> **Problem to work on**
Below are some records. Pull every line that contains the word "Immm".

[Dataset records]
%%

Relaxed structures: Mn2CuGe

One point defect at a time was put into Mn2CuGe: Cu-on-Mn antisite; Mn-on-Ge antisite; H interstitial. The perfect cell has 32 atoms. Its lattice was held, and the atoms relaxed.

Mn2CuGe (P4/mmm), spin-polarized, relaxed in r2SCAN:
{"group": "P4/mmm", "cell": {"a": 3.78, "c": 3.691}, "sites": [["Cu", "1a", 0, 0, 0], ["Ge", "1c", 0.5, 0.5, 0], ["Mn", "2e", 0, 0.5, 0.5]]}

Mn2CuGe (P4/mmm), spin-polarized, relaxed in PBEsol:
{"group": "P4/mmm", "cell": {"a": 3.679, "c": 3.592}, "sites": [["Cu", "1a", 0, 0, 0], ["Ge", "1c", 0.5, 0.5, 0], ["Mn", "2e", 0, 0.5, 0.5]]}

Mn2CuGe (P4/mmm), spin-polarized, relaxed in r2SCAN+rVV10:
{"group": "P4/mmm", "cell": {"a": 3.75, "c": 3.67}, "sites": [["Cu", "1a", 0, 0, 0], ["Ge", "1c", 0.5, 0.5, 0], ["Mn", "2e", 0, 0.5, 0.5]]}

A neutral Cu-on-Mn antisite in Mn2CuGe (P4/mmm), 32-atom cell, spin-polarized, relaxed in r2SCAN:
{"group": "Immm", "cell": {"a": 7.56, "b": 7.56, "c": 14.764}, "sites": [["Cu", "2a", 0, 0, 0], ["Cu", "8m", 0.243, 0, 0.1232], ["Cu", "8m", 0.2479, 0, 0.3743], ["Ge", "8l", 0, 0.2506, 0.3758], ["Ge", "8l", 0, 0.2554, 0.1264], ["Mn", "2b", 0, 0.5, 0.5], ["Mn", "2c", 0, 0, 0.5], ["Mn", "2d", 0, 0.5, 0], ["Mn", "4i", 0, 0, 0.2491], ["Mn", "4j", 0, 0.5, 0.2539], ["Mn", "8k", 0.25, 0.25, 0.25], ["Mn", "8n", 0.2447, 0.2476, 0]]}

A neutral Cu-on-Mn antisite in Mn2CuGe (P4/mmm), 32-atom cell, spin-polarized, relaxed in PBEsol:
{"group": "Immm", "cell": {"a": 7.357, "b": 7.357, "c": 14.368}, "sites": [["Cu", "2a", 0, 0, 0], ["Cu", "8m", 0.2452, 0, 0.1244], ["Cu", "8m", 0.2494, 0.5, 0.1254], ["Ge", "8l", 0, 0.25, 0.3761], ["Ge", "8l", 0, 0.2542, 0.1268], ["Mn", "2b", 0, 0.5, 0.5], ["Mn", "2c", 0, 0, 0.5], ["Mn", "2d", 0, 0.5, 0], ["Mn", "4i", 0, 0, 0.2516], ["Mn", "4j", 0, 0.5, 0.2538], ["Mn", "8k", 0.25, 0.25, 0.25], ["Mn", "8n", 0.2481, 0.251, 0]]}

A neutral Mn-on-Ge antisite in Mn2CuGe (P4/mmm), 32-atom cell, spin-polarized, relaxed in r2SCAN:
{"group": "I4/mmm", "cell": {"a": 7.56, "c": 14.764}, "sites": [["Cu", "8f", 0.25, 0.25, 0.25], ["Cu", "8h", 0.2478, 0.2478, 0.5], ["Ge", "2a", 0, 0, 0], ["Ge", "4c", 0, 0.5, 0], ["Ge", "4d", 0, 0.5, 0.25], ["Ge", "4e", 0, 0, 0.2513], ["Mn", "2b", 0, 0, 0.5], ["Mn", "16n", 0, 0.2486, 0.126], ["Mn", "16n", 0, 0.2508, 0.3742]]}

A neutral Mn-on-Ge antisite in Mn2CuGe (P4/mmm), 32-atom cell, spin-polarized, relaxed in PBEsol (doubtful):
{"group": "I4/mmm", "cell": {"a": 7.357, "c": 14.368}, "sites": [["Cu", "8f", 0.25, 0.25, 0.25], ["Cu", "8h", 0.2472, 0.2472, 0.5], ["Ge", "2a", 0, 0, 0], ["Ge", "4c", 0, 0.5, 0], ["Ge", "4d", 0, 0.5, 0.25], ["Ge", "4e", 0, 0, 0.2516], ["Mn", "2b", 0, 0, 0.5], ["Mn", "16n", 0, 0.2483, 0.3765], ["Mn", "16n", 0, 0.2502, 0.1251]]}

A neutral H interstitial in Mn2CuGe (P4/mmm), 32-atom cell, spin-polarized, relaxed in r2SCAN:
{"group": "I4/mmm", "cell": {"a": 7.56, "c": 14.764}, "sites": [["Cu", "4e", 0, 0, 0.1248], ["Cu", "4e", 0, 0, 0.3707], ["Cu", "8g", 0, 0.5, 0.1251], ["Ge", "16m", 0.2493, 0.2493, 0.1248], ["H", "2b", 0, 0, 0.5], ["Mn", "8i", 0, 0.2516, 0], ["Mn", "8j", 0, 0.2504, 0.5], ["Mn", "16n", 0, 0.2505, 0.2503]]}

A neutral H interstitial in Mn2CuGe (P4/mmm), 32-atom cell, spin-polarized, relaxed in PBEsol:
{"group": "I4/mmm", "cell": {"a": 7.357, "c": 14.368}, "sites": [["Cu", "4e", 0, 0, 0.1249], ["Cu", "4e", 0, 0, 0.3705], ["Cu", "8g", 0, 0.5, 0.1252], ["Ge", "16m", 0.249, 0.249, 0.1252], ["H", "2b", 0, 0, 0.5], ["Mn", "8i", 0, 0.2503, 0], ["Mn", "8j", 0, 0.2518, 0.5], ["Mn", "16n", 0, 0.2507, 0.25]]}

A neutral H interstitial in Mn2CuGe (P4/mmm), 32-atom cell, spin-polarized, relaxed in r2SCAN+rVV10:
{"group": "I4/mmm", "cell": {"a": 7.499, "c": 14.678}, "sites": [["Cu", "4e", 0, 0, 0.1249], ["Cu", "4e", 0, 0, 0.371], ["Cu", "8g", 0, 0.5, 0.1251], ["Ge", "16m", 0.2492, 0.2492, 0.125], ["H", "2b", 0, 0, 0.5], ["Mn", "8i", 0, 0.2513, 0], ["Mn", "8j", 0, 0.2509, 0.5], ["Mn", "16n", 0, 0.2505, 0.2503]]}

%%

> **Your response**
{"group": "Immm", "cell": {"a": 7.56, "b": 7.56, "c": 14.764}, "sites": [["Cu", "2a", 0, 0, 0], ["Cu", "8m", 0.243, 0, 0.1232], ["Cu", "8m", 0.2479, 0, 0.3743], ["Ge", "8l", 0, 0.2506, 0.3758], ["Ge", "8l", 0, 0.2554, 0.1264], ["Mn", "2b", 0, 0.5, 0.5], ["Mn", "2c", 0, 0, 0.5], ["Mn", "2d", 0, 0.5, 0], ["Mn", "4i", 0, 0, 0.2491], ["Mn", "4j", 0, 0.5, 0.2539], ["Mn", "8k", 0.25, 0.25, 0.25], ["Mn", "8n", 0.2447, 0.2476, 0]]}
{"group": "Immm", "cell": {"a": 7.357, "b": 7.357, "c": 14.368}, "sites": [["Cu", "2a", 0, 0, 0], ["Cu", "8m", 0.2452, 0, 0.1244], ["Cu", "8m", 0.2494, 0.5, 0.1254], ["Ge", "8l", 0, 0.25, 0.3761], ["Ge", "8l", 0, 0.2542, 0.1268], ["Mn", "2b", 0, 0.5, 0.5], ["Mn", "2c", 0, 0, 0.5], ["Mn", "2d", 0, 0.5, 0], ["Mn", "4i", 0, 0, 0.2516], ["Mn", "4j", 0, 0.5, 0.2538], ["Mn", "8k", 0.25, 0.25, 0.25], ["Mn", "8n", 0.2481, 0.251, 0]]}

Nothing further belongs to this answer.